Kuwait
WAHHABI ISLAM AND THE GULF
The eighteenth and nineteenth centuries were a turbulent time
for Arabia in general and for the gulf in particular. To the southeast,
the Al Said of Oman were extending their influence northward,
and from Iraq the Ottoman Turks were extending their influence
southward. From the east, both the Iranians and the British were
becoming increasingly involved in Arab affairs.
The most significant development in the region, however, was
the Wahhabi movement. The name Wahhabi derived from Muhammad
ibn Abd al Wahhab, who died in 1792. He grew up in an oasis town
in central Arabia where he studied Hanbali law, usually considered
the strictest of Islamic legal schools, with his grandfather.
While still a young man, he left home and continued his studies
in Medina and then in Iraq and Iran.
When he returned from Iran to Arabia in the late 1730s, he attacked
as idolatry many of the customs followed by tribes in the area
who venerated rocks and trees. He extended his criticism to practices
of the Twelver Shia, such as veneration of the tombs of holy men.
He focused on the central Muslim principle that there is only
one God and that this God does not share his divinity with anyone.
From this principle, his students began to refer to themselves
as muwahhidun (sing., muwahhid), or "unitarians."
Their detractors referred to them as "Wahhabis."
Muhammad ibn Abd al Wahhab considered himself a reformer and
looked for a political figure to give his ideas a wider audience.
He found this person in Muhammad ibn Saud, the amir (see Glossary)
of Ad Diriyah, a small town near Riyadh. In 1744 the two swore
a traditional Muslim pledge in which they promised to work together
to establish a new state (which later became present-day Saudi
Arabia) based on Islamic principles. The limited but successful
military campaigns of Muhammad ibn Saud caused Arabs from all
over the peninsula to feel the impact of Wahhabi ideas.
The Wahhabis became known for a fanaticism similar to that of
the early Kharijites. This fanaticism helped to intensify conflicts
in the gulf. Whereas tribes from the interior had always raided
settled communities along the coast, the Wahhabi faith provided
them with a justification for continuing these incursions to spread
true Islam. Accordingly, in the nineteenth century Wahhabi tribes,
under the leadership of the Al Saud, moved at various times against
Kuwait, Bahrain, and Oman. In Oman, the Wahhabi faith created
internal dissension as well as an external menace because it proved
popular with some of the Ibadi tribes in the Omani interior.
Wahhabi thought has had a special impact on the history of Qatar.

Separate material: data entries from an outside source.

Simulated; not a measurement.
{"formula": "Mg4TeSe3", "space_group": "R3m", "property": "vacancy", "of": {"defect": "Te vacancy", "charge": 0}, "method": {"name": "r²SCAN+rVV10 supercell, relaxed in a fixed cell", "program": "dft", "known_error": "In 25 pure metals the vacancy's energy was 0.3 eV from the measured one on average and up to 1.1 eV off, and five vacancies other than O's in compounds with a gap were 0.2 to 1.1 eV too low; no alloy or metallic compound was checked, and of magnetic compounds only two oxides, whose O vacancies were 0.3 and 0.9 eV too high."}, "notes": ["It is in a supercell of 64 atoms that repeats every 11.3 Å.", "In the compound the chemical potential of Te is at most its element's, and wherever it is lower, the vacancy costs less by as much.", "Only the neutral defect was calculated, though in a crystal with a gap a charged one may cost less.", "The values leave out spin–orbit coupling.", "The remaining notes are on the crystal's structure and ground state.", "The gap in r²SCAN+rVV10 is typically 20 to 30% too narrow, by our tests.", "With spin–orbit coupling a gap in r²SCAN+rVV10 is usually too narrow, so it needn't be nearer the real one than the gap without."], "values": {"formation_energy_with_its_atom_put_in_its_element_eV": 3.2, "the_same_with_no_atom_moved_eV": 4.21, "element_as": "trigonal Te (space group P3_121)", "change_of_net_moment_muB": 0.0}, "structure": {"cell": {"a": 4.278, "c": 42.023}, "sites": [["Mg", "3a", 0, 0, 0], ["Mg", "3a", 0, 0, 0.2403], ["Mg", "3a", 0, 0, 0.4936], ["Mg", "3a", 0, 0, 0.7467], ["Te", "3a", 0, 0, 0.3065], ["Se", "3a", 0, 0, 0.0611], ["Se", "3a", 0, 0, 0.5547], ["Se", "3a", 0, 0, 0.8078]], "relaxed_in": "r²SCAN+rVV10", "starting_structure": "a calculated one, made by putting other elements into a structure from the Materials Project or the Crystallography Open Database and relaxing it with the learned potential PET-OMat"}, "ground_state": {"method": "r²SCAN+rVV10", "program": "dft", "energy_above_hull_meV_per_atom": 37, "magnetic_order": "none"}, "notes_on_the_results": {"notes": ["Relaxing moves the nearest atoms: 4 Mg by between 0.54 Å inwards and 0.20 Å outwards. The distances that shorten by 0.4 Å or more, to under 3.6 Å, are 3 Mg–Mg from 4.28 to 3.30 Å.", "The crystal's gap in r²SCAN+rVV10 is 2.17 eV, and the vacancy leaves no level deep in it, and no free electrons or holes. Its filled levels lie up to about 0.2 eV above the valence band, so any electrons that it frees lie there or lower.", "A learned potential (PET-OMat) gave DFT its first guess, and found no other low minimum by pushing the atoms around this vacancy. From the undistorted crystal, DFT reached the same energy."]}, "run_times": {"this_property": ["The learned potential PET-OMat, relaxations of a supercell with a vacancy (63 atoms, 1 defect position): 34 s on 16 vCPUs (AMD EPYC).", "r²SCAN+rVV10 relaxation in a fixed cell, 3 runs (4 k-points): from 42 s (64 atoms, 4 steps) to 68 s (63 atoms, 9 steps) on 16 vCPUs (Intel Xeon), summing to 2.8 min.", "r²SCAN+rVV10 single point, 6 runs (63 atoms): from 19 s (4 k-points) to 92 s (4 k-points, spin-polarised) on 16 vCPUs (Intel Xeon), summing to 5.9 min.", "r²SCAN+rVV10 single point, 2 runs (8 atoms): 8 s (32 k-points) and 13 s (96 k-points) on 4 vCPUs (Intel Xeon 6975P-C).", "Together these used 2.5 vCPU-hours.", "Its runs, timed or not, include those on the perfect crystal, but not any shared ones behind its element's energy."]}}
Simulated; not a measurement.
{"formula": "ZrPd9Cu2", "space_group": "P4/mmm", "property": "orbital make-up of the electronic states", "method": {"name": "r²SCAN, with Löwdin's projections of the states", "program": "our DFT code", "known_error": "In our tests on 61 crystals, our DFT code and VASP agreed within 0.05 eV on a centre and 1 point on a share nine times in ten, but another choice of orbitals often changes a share by 10 to 60% of itself, and typically moves a centre by 0.1 eV, or by 0.3 for an early metal's d and 0.7 for a metal's p."}, "notes": ["Our DFT code projects the states on free atoms' orbitals, made orthogonal by Löwdin's method, and our own script averages over energy, so counts and shares are approximate.", "A shell's centre is the mean energy of the middle 80% of its filled states, over all its element's atoms, and its marks are the means around their 10% and 90% points. Its count includes its share of the bonds, so a formally empty shell has one too.", "Energies are from the Fermi level, and states are counted down to −12 eV, or −17 for Zr 4d. A shell may have gaps between its marks, so its centre is a mean and needn't be a level. Weight in a distant band can pull a mark far out, and the centre too.", "Densities of states are of both spins, and are converged to about 5%, except beside narrow peaks and in dips. Those at the Fermi level are averaged over about 0.1 eV, so beside a steep edge they take in its tail.", "The rest of the states lies in shells that aren't named, such as most elements' outer s, or in no orbital, as between the atoms. Most metals' empty p shells aren't projected on, so their neighbours' counts and shares take in part of that weight."], "structure": {"cell": {"a": 3.932, "c": 11.508}, "sites": [["Zr", "1a", 0, 0, 0], ["Pd", "1c", 0.5, 0.5, 0], ["Pd", "2e", 0, 0.5, 0.5], ["Pd", "2h", 0.5, 0.5, 0.3368], ["Pd", "4i", 0, 0.5, 0.1735], ["Cu", "2g", 0, 0, 0.3413]], "relaxed_in": "r²SCAN", "starting_structure": "a calculated one from the Alexandria database"}, "values": {"filled_shells": {"Zr 4d": {"electrons_per_atom": 2.7, "centre_eV": -3.25, "lower_mark_eV": -5.1, "upper_mark_eV": -0.9}, "Pd 4d": {"electrons_per_atom": 9.3, "centre_eV": -2.78, "lower_mark_eV": -4.7, "upper_mark_eV": -0.8}, "Cu 3d": {"electrons_per_atom": 9.8, "centre_eV": -2.12, "lower_mark_eV": -3.7, "upper_mark_eV": -0.9}}, "states_at_the_fermi_level_per_eV_per_atom": 0.82, "mean_states_per_eV_per_atom_in_ranges_from_the_fermi_level": {"−1.5 to 0 eV": 1.49, "−0.3 to 0 eV": 0.93, "0 to 0.3 eV": 0.69, "0 to 1.5 eV": 0.33}, "shares_at_the_fermi_level_percent": {"Pd 4d": 80, "Zr 4d": 4, "Cu 3d": 4, "the rest": 12}, "states_at_the_fermi_level_per_eV_per_atom_of_its_element": {"Zr 4d": 0.43, "Pd 4d": 0.88, "Cu 3d": 0.18}}, "ground_state": {"method": "r²SCAN", "program": "our DFT code", "energy_above_hull_meV_per_atom": 39, "magnetic_order": "none"}, "notes_on_the_results": {"notes": ["Within 1.5 eV of the Fermi level the density of states, per eV and atom and averaged over about 0.1 eV, is highest (2.07) at −1.25 eV. Within 1.5 eV of the Fermi level it is lowest (0.13) at +1.35 eV."]}, "run_times": {"this_property": ["Our DFT code, r²SCAN single point with density of states (12 atoms, 243 k-points, 1,734-point k-mesh for the density of states): 27 s on 16 vCPUs (Intel Xeon)."]}}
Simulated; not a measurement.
{"formula": "CuBr2", "space_group": "C2/m", "property": "electronic permittivity and Born charges", "method": {"name": "HSE06 perturbation theory, with the ions held, on the structure from r²SCAN+rVV10, in its magnetic order and averaged over that order's domains", "program": "dft", "known_error": "In our tests of HSE06 on 15 magnetic insulators, beside four in which it gave no value or didn't finish, the electronic permittivity was typically 6% from the measured one, and no crystal's mean error was much over 10%, except in two compounds of Eu, whose values were 20 and 51% too high, but no tested crystal was made of layers or chains."}, "notes": ["The indices and the reflectance, at normal incidence, hold well below the gap and above the vibrations, and the polarisability is by Clausius and Mossotti's relation. A single permittivity is a mean over directions, and the single index and the reflectance follow from the mean electronic permittivity. The principal indices are listed lowest first, and the birefringence is their spread.", "Tensors have x along a and y in the plane of a and b, and a Born tensor is that of the atom at its site's listed position, with a row for each direction of the field.", "The structure's stability wasn't tested in HSE06.", "The remaining notes are on the crystal's structure and ground state.", "Without a U, the gap in r²SCAN+rVV10 of a compound with moments on an open d shell can be several times too narrow.", "r²SCAN+rVV10 can choose the wrong magnetic order, or give one to a crystal that really has none."], "caution": "Some of these results are doubtful; see the notes after them.", "values": {"electronic_permittivity": 4.8, "refractive_index": 2.19, "principal_refractive_indices": [1.831, 2.086, 2.589], "birefringence": 0.758, "reflectance_below_the_gap": 0.139, "electronic_polarisability_Å3_per_formula_unit": 10.0, "electronic_permittivity_tensor": [[3.78, 0, 0.49], [0, 6.71, 0], [0.49, 0, 3.92]], "born_charges_e": [{"site": "Cu", "mean": 1.62, "tensor": [[1.52, 0, -0.05], [0, 2.44, 0], [0.17, 0, 0.9]]}, {"site": "Br", "mean": -0.81, "tensor": [[-0.76, 0, 0.02], [0, -1.22, 0], [-0.09, 0, -0.45]]}]}, "structure": {"cell": {"a": 7.095, "b": 3.475, "c": 6.984, "beta": 119.11}, "sites": [["Cu", "2a", 0, 0, 0], ["Br", "4i", 0.2694, 0, 0.7595]], "relaxed_in": "r²SCAN+rVV10", "starting_structure": "a measured one from the Crystallography Open Database"}, "ground_state": {"method": "r²SCAN+rVV10", "program": "dft", "energy_above_hull_meV_per_atom": 0, "magnetic_order": "antiferromagnetic"}, "notes_on_the_results": {"notes": ["Where the gap without exact exchange is narrow or closed, as it is here, HSE06's electronic permittivity can be far off.", "The remaining notes are on the crystal's structure and ground state.", "Learned potentials relaxed some other structures of this formula and put them higher, and DFT didn't calculate them, so one may still be lower.", "A non-collinear magnetic order, of which none was calculated, is likely to be lower.", "In its magnetic order, a distortion strains the crystal by up to 0.2% and shifts atoms by up to 0.01 Å, which is averaged out in the structure that is given."]}, "run_times": {"this_property": ["HSE06 single point (12 atoms, 30 k-points, spin-polarised): 44 s on 16 vCPUs (AMD EPYC).", "HSE06 DFPT permittivity and Born charges with their ground state (12 atoms, 30 k-points, further k-points of its own for the field's response, spin-polarised): 11 min on 32 vCPUs (AMD EPYC).", "Together these used 6.0 vCPU-hours."]}}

Muhammad ibn Abd al Wahhab's ideas proved popular among many of
the peninsula tribes, including the Al Thani clan, before the
Al Khalifa attempted to take over the area from Bahrain at the
beginning of the nineteenth century. As a result, Wahhabi beliefs
motivated Al Thani efforts to resist the attempt of the Al Khalifa,
who rejected Wahhabism, to gain control of the peninsula. In the
early 1990s, Wahhabism distinguished Qatar religiously from its
neighbors.
Wahhabi fervor was also significant in the history of the present-day
UAE. The Qawasim tribes that had controlled the area since the
eighteenth century adapted Wahhabi ideas and transferred the movement's
religious enthusiasm to the piracy in which they had traditionally
engaged. Whereas Wahhabi thought opposed all that was not orthodox
in Islam, it particularly opposed non-Muslim elements such as
the increasing European presence in the Persian Gulf.